▶ **What you are asked to do**: According to the page extract on recreating songs in Source, which program was used to listen to the MIDI's tracks and isolate them one by one?

▶ **Page extract**:
▶
Listening note: Extremely dense layering, rapid note changes, and the use of complex instrumentation make this impractical to reproduce or optimize in Source.

  • Mainstream pop / OP-style arrangements
    • MIDIs are not usually available, which already limits candidate songs
    • When MIDIs are available, the arrangements tend to be structurally simple
    • Automation offers little advantage over manual coding

Song: Yorushika - Hitchcock

Listening note: Structurally simple with sparse layering, meaning automation offers little advantage over hand-coding.

After filtering through a lot of mainstream pop candidates, Lagtrain (by inabakumori) stood out as one of the few that actually satisfied all the constraints.

  • A usable MIDI was available (Shoutout to Latency!)
  • Fairly layered, but simple enough to be implemented in Source
  • Manageable note density and acceptable performance

It wasn’t the most complex song structurally, but it crossed the point where automation had a clear advantage.

Song: inabakumori - Lagtrain

Listening note: Just complex enough to benefit from automation, but simple enough in terms density to run smoothly in Source.

In the end, this felt less of a musical problem and more of an engineering and design problem: choosing the right input to match the system you’re building.

3. Technical details

Instrument Selection and Reduction

The original MIDI file contained around 15 instrument tracks. Generating all of them in Source would have been impractical, both in terms of sound quality and performance. Many tracks were either textural, redundant, or too subtle to meaningfully contribute once translated to Source’s limited sound system.

To address this, I filtered the MIDI down to five core instruments, using MidiEditor to listen to and isolate tracks one by one:

  • Vocal
  • Piano
  • Ocarina
  • Percussion
  • Bass

This preserved the identity of the song while significantly reducing complexity and runtime cost. The result doesn’t need to be perfect, it just needs to be a good balance between expressiveness and practicality.

Mapping Instruments to Source Sounds

Source’s sound module is extremely basic: a handful of waveforms, ADSR envelopes, and simple effects. No presets, no filters, and no built-in tools for tasks beyond layering and envelopes. Every instrument has to be built from scratch.

Most of the sound design process was iterative and empirical. I relied heavily on:

  • Tweaking waveforms and ADSR parameters
  • Reading Source documentation
  • Googling synthesis techniques
  • Most importantly: just plain trial and error (listening and tweaking the code over and over - it took a lot of time)
◀
▶ **Source information**:
▶
First-principles data

We ran transition-state theory on r2SCAN+rVV10 on Mo(CO)6 adsorbed on a full inhibitor layer of butylphosphonic acid (bound by BuPO3H2 + OH* → PC4H10O3* + H2O; 3.4 per nm²), less one molecule per cell, on amorphous SiO2 with 4.1×10¹⁴ OH/cm² (1.45 nm² periodic slab, gas held at 10 Pa) (remark: not checked against measurements; one patch of a glass that a learned potential made; the slab has a lower form; with estimated vibrations) and found that its log10 of the equilibrium fractional coverage by the intact molecule at 250 °C, ignoring reactions is -5.1.

We ran transition-state theory on r2SCAN+rVV10 on tricarbonyl(1,3-cyclohexadiene)ruthenium adsorbed on a full inhibitor layer of acetylacetone (enol) (bound by Hacac → C5H7O2* + ½ H2; 3.4 per nm²), less one molecule per cell, on clean TiN (100) facet (1.78 nm² periodic slab, gas held at 10 Pa) (remark: not checked against measurements; its electronic state is in doubt; with estimated vibrations) and found that its log10 of the equilibrium fractional coverage by the intact molecule at 250 °C, ignoring reactions is -10.6.

We ran transition-state theory on optB88-vdW//r2SCAN+rVV10 on tetrakis(dimethylamido)hafnium adsorbed on a full inhibitor layer of pyridine (bound by pyridine → C5H4N* + ½ H2; 4.6 per nm²) on bare Mo(110) surface (1.54 nm² periodic slab, gas held at 10 Pa) (remark: not checked against measurements; with estimated vibrations) and found that its log10 of the equilibrium fractional coverage by the intact molecule at 250 °C, ignoring reactions is -7.6.

We ran transition-state theory on rev-vdW-DF2//r2SCAN+rVV10 on bis(tert-butylimido)bis(dimethylamido)molybdenum adsorbed on a full inhibitor layer of (dimethylamino)trimethylsilane (bound by SiMe3(NMe2) + H* → SiC3H9* + C2H7N; 2.7 per nm²) on amorphous Al2O3 with 7.2×10¹⁴ OH/cm² (1.11 nm² periodic slab, gas held at 10 Pa) (remark: not checked against measurements; crowded by its periodic images; one patch of a glass that a learned potential made; the slab has a lower form; with estimated vibrations) and found that its log10 of the equilibrium fractional coverage by the intact molecule at 250 °C, ignoring reactions is -8.9.

When dimethylbis(methylcyclopentadienyl)hafnium adsorbed on hydroxylated monoclinic ZrO2(-111), with 4.5 bridging OH per nm² (1.33 nm² cell, gas at 10 Pa) is calculated with transition-state theory on optB88-vdW//r2SCAN+rVV10 (remark: not checked against measurements), the log10 of the equilibrium fractional coverage by the intact molecule at 250 °C, ignoring reactions is -3.3.

When MoOCl4 adsorbed on a full inhibitor layer of acetylacetone (enol) (bound by Hacac → C5H7O2* + ½ H2; 2.7 per nm²), less one molecule per cell, on bare W(110) (1.48 nm² cell, gas at 10 Pa) is calculated with transition-state theory on r2SCAN+rVV10 (remark: not checked against measurements; with estimated vibrations), the log10 of the equilibrium fractional coverage by the intact molecule at 400 °C, ignoring reactions is 0.0.

When methoxo(methyl)bis(methylcyclopentadienyl)hafnium adsorbed on native copper oxide modeled as Cu2O(100) with 5.6 bridging OH nm⁻² (1.43 nm² periodic slab, gas held at 10 Pa) is calculated with transition-state theory on optB88-vdW//r2SCAN+rVV10 (remark: not checked against measurements), the log10 of the equilibrium fractional coverage by the intact molecule at 250 °C, ignoring reactions is -4.6.

When Mo(CO)6 adsorbed on a full inhibitor layer of benzenethiol (bound by PhSH + NH2* → C6H5S* + NH3; 3.4 per nm²), less one molecule per cell, on amorphous Si3N4 film surface with NH2 and NH site densities of 4.3 and 4.3 nm⁻², respectively (1.16 nm² periodic slab, gas held at 10 Pa) is calculated with transition-state theory on r2SCAN+rVV10 (remark: not checked against measurements; one patch of a glass that a learned potential made; the slab has a lower form; with estimated vibrations), the log10 of the equilibrium fractional coverage by the intact molecule at 250 °C, ignoring reactions is -8.6.

When (1,3-cyclohexadiene)(p-cymene)ruthenium adsorbed on a full inhibitor layer of butanethiol (bound by BuSH → C4H9S* + ½ H2; 5.7 per nm²), less one molecule per cell, on bare Ru(0001) surface (1.57 nm² periodic slab, gas held at 10 Pa) is calculated with transition-state theory on optB88-vdW//r2SCAN+rVV10 (remark: not checked against measurements; with estimated vibrations), the log10 of the equilibrium fractional coverage by the intact molecule at 250 °C, ignoring reactions is -5.5.

We ran transition-state theory on r2SCAN+rVV10 on RuO4 adsorbed on amorphous HfO2 with 6.7×10¹⁴ OH/cm² (1.19 nm² periodic slab, gas held at 10 Pa) (remark: not checked against measurements; a structure isn't fully relaxed; one patch of a glass that a learned potential made) and found that its log10 of the equilibrium fractional coverage by the intact molecule at 250 °C, ignoring reactions is -3.8.

When CF3C2H4SH adsorbed on bare Cu(111) surface (0.88 nm² periodic slab, gas held at 10 Pa) is calculated with transition-state theory on rev-vdW-DF2//r2SCAN+rVV10 (remark: this method missed its lab check on desorption), the log10 of the equilibrium fractional coverage by the intact molecule at 250 °C, ignoring reactions is -6.9.

We ran transition-state theory on HSE06-D3(BJ)//r2SCAN+rVV10 on H2 adsorbed on amorphous TiO2 with 4.1 OH per nm², carrying the product of O-H* + MoF6 → O-MoF5* + HF (with that O pulled off the surface in the product's settled form) (1.46 nm² periodic slab, gas held at 10 Pa) (remark: not checked against measurements; one patch of a glass that a learned potential made; the precursor's own reaction is doubtful; the reference surface relaxed to a lower form) and found that its log10 of the equilibrium fractional coverage by the intact molecule at 250 °C, ignoring reactions is -6.8.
◀
▶ **Written answer**: MidiEditor